'Persistent Context' variable names and 'Projects'...something to remember

There is some thing you should keep in mind when using projects and your flow is using 'Persistent Context' - the name of your variable.

Say you have project called 'greenhouse' and you create a global persistent context variable (stored in the local file system) called 'pump_status'. You run this flow and it store 'on' into the global. You shutdown Node-RED and start it up again and the global will contain 'on' just the way you want it to.

Then you create another project called 'sump_pump' to monitor and display the status of the pump pumping water out of your boat. In this flow you use a global persistent context variable and call it 'pump_status'. (you are probably starting to see the potential problem about now). Let's say this flow looks at the global 'pump_status' and displays it on a dashboard.

As soon as this flow starts, you get the 'pump_status', and it will be 'on' (that is what it is in storage). But maybe the pump is actually broken and the bilge is filling up and the boat is starting to flood...

So there you are, you just looked at the dashboard, see the pump shows 'ON' smile and swivel your chair to look out the window at your dock only to see your boat slowly sink under the water.

Don't let this happen to you!

Persistent variables exist in storage and any flow using them should either make sure the variable names are unique per flow or come up with a way to validate the data in the context variable is correct for this flow.

This will not be the case if you are running multiple instances of Node-RED AND each instance uses a separate user directory because the context data is stored in the user directory (when using the local file system) - unless the example above comes into play.

──────

TASK SET:
A – According to the text on persistent context variable names, where is the context data stored when the local file system is used?
B – List every name that the text on persistent context variable names gives to a project or a variable in its example.

──────

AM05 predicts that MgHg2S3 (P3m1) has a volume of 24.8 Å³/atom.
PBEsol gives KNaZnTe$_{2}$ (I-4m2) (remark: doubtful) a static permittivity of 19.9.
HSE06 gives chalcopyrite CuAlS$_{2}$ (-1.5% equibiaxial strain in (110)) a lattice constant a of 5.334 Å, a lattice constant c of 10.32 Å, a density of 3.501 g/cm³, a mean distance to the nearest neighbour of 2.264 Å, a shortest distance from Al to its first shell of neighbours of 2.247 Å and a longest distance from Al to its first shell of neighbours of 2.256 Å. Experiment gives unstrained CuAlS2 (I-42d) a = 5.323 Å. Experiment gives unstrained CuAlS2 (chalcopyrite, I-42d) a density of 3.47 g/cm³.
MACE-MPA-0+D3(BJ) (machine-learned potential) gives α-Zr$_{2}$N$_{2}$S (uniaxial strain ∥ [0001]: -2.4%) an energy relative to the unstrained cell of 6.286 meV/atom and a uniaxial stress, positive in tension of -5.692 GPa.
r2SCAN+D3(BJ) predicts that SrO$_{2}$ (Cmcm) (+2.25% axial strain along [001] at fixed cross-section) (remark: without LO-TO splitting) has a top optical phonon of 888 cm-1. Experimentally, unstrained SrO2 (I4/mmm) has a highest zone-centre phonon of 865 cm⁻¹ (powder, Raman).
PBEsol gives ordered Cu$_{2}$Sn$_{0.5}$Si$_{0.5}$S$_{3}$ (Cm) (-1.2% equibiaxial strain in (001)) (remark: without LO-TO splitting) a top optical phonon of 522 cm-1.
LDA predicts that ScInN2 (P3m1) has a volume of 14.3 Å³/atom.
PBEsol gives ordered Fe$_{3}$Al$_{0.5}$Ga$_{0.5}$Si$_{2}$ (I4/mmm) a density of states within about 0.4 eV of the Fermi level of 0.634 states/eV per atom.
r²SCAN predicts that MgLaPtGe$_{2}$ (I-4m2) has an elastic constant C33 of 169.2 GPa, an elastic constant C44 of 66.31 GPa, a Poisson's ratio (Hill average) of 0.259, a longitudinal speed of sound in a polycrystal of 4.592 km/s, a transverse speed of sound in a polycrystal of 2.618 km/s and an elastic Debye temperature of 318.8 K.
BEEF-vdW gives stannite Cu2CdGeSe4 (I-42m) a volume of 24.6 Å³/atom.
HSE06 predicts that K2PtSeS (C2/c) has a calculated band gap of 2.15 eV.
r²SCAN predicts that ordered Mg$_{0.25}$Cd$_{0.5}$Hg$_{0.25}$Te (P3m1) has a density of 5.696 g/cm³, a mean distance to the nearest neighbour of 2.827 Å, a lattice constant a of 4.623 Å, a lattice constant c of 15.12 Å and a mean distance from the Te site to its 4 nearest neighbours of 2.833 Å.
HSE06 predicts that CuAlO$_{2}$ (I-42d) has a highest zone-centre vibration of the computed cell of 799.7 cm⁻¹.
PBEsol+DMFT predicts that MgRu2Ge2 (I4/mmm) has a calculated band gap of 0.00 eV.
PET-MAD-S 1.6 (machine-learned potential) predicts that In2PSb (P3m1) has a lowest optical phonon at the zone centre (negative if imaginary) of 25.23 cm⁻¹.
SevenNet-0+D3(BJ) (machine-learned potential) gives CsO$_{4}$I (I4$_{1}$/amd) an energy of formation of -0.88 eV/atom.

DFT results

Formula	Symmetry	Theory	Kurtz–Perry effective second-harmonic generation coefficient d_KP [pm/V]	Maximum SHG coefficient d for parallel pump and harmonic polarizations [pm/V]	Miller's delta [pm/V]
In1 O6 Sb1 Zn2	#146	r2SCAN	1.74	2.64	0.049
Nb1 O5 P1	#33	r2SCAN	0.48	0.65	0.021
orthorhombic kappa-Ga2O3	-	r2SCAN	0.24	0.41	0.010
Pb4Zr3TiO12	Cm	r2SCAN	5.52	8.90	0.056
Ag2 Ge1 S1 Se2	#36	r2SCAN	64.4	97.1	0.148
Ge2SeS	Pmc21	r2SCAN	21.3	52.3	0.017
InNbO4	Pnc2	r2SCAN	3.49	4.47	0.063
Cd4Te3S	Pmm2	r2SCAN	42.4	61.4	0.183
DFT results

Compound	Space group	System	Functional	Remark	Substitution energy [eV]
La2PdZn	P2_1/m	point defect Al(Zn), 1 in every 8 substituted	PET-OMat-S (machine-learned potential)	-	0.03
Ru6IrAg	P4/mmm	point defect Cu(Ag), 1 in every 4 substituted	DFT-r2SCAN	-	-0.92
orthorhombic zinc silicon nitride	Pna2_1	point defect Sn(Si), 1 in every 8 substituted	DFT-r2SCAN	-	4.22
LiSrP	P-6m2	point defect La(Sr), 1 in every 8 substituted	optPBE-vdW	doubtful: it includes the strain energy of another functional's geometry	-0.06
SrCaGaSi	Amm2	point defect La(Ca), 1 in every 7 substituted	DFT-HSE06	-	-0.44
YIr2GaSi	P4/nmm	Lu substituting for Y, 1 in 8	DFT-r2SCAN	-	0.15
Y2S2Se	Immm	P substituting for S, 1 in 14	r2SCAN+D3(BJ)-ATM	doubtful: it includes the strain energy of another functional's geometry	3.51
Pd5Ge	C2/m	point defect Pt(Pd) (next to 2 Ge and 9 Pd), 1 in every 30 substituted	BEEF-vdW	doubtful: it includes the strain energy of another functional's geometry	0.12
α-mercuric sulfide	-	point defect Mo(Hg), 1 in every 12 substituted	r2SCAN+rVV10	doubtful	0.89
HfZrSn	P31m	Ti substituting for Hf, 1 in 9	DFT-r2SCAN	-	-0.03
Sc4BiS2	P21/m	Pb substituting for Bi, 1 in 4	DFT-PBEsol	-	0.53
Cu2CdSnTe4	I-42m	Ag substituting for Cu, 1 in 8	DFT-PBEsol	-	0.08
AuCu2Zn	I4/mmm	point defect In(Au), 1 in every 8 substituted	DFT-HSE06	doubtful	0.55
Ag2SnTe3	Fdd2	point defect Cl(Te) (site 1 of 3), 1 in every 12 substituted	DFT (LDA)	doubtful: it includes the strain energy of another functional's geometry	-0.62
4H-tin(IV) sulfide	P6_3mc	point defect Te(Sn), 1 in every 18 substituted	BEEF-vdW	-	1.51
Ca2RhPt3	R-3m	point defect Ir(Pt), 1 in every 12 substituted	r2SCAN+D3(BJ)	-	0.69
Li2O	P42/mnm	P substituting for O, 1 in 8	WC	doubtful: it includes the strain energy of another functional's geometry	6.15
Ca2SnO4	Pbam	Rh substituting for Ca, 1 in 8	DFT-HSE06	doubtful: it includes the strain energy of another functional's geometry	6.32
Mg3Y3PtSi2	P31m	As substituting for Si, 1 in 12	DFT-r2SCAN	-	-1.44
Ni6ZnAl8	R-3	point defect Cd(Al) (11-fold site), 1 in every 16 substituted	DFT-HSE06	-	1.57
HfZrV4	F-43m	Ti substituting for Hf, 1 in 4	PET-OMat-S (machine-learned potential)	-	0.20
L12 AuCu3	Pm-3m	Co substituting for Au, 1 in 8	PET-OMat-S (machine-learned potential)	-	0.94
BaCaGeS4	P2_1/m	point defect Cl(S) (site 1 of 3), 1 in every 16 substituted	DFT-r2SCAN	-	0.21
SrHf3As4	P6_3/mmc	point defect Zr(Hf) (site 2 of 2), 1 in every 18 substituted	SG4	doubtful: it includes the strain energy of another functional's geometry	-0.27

──────

ANSWERS IN ORDER:
A – In the user directory.

B – greenhouse, pump_status, sump_pump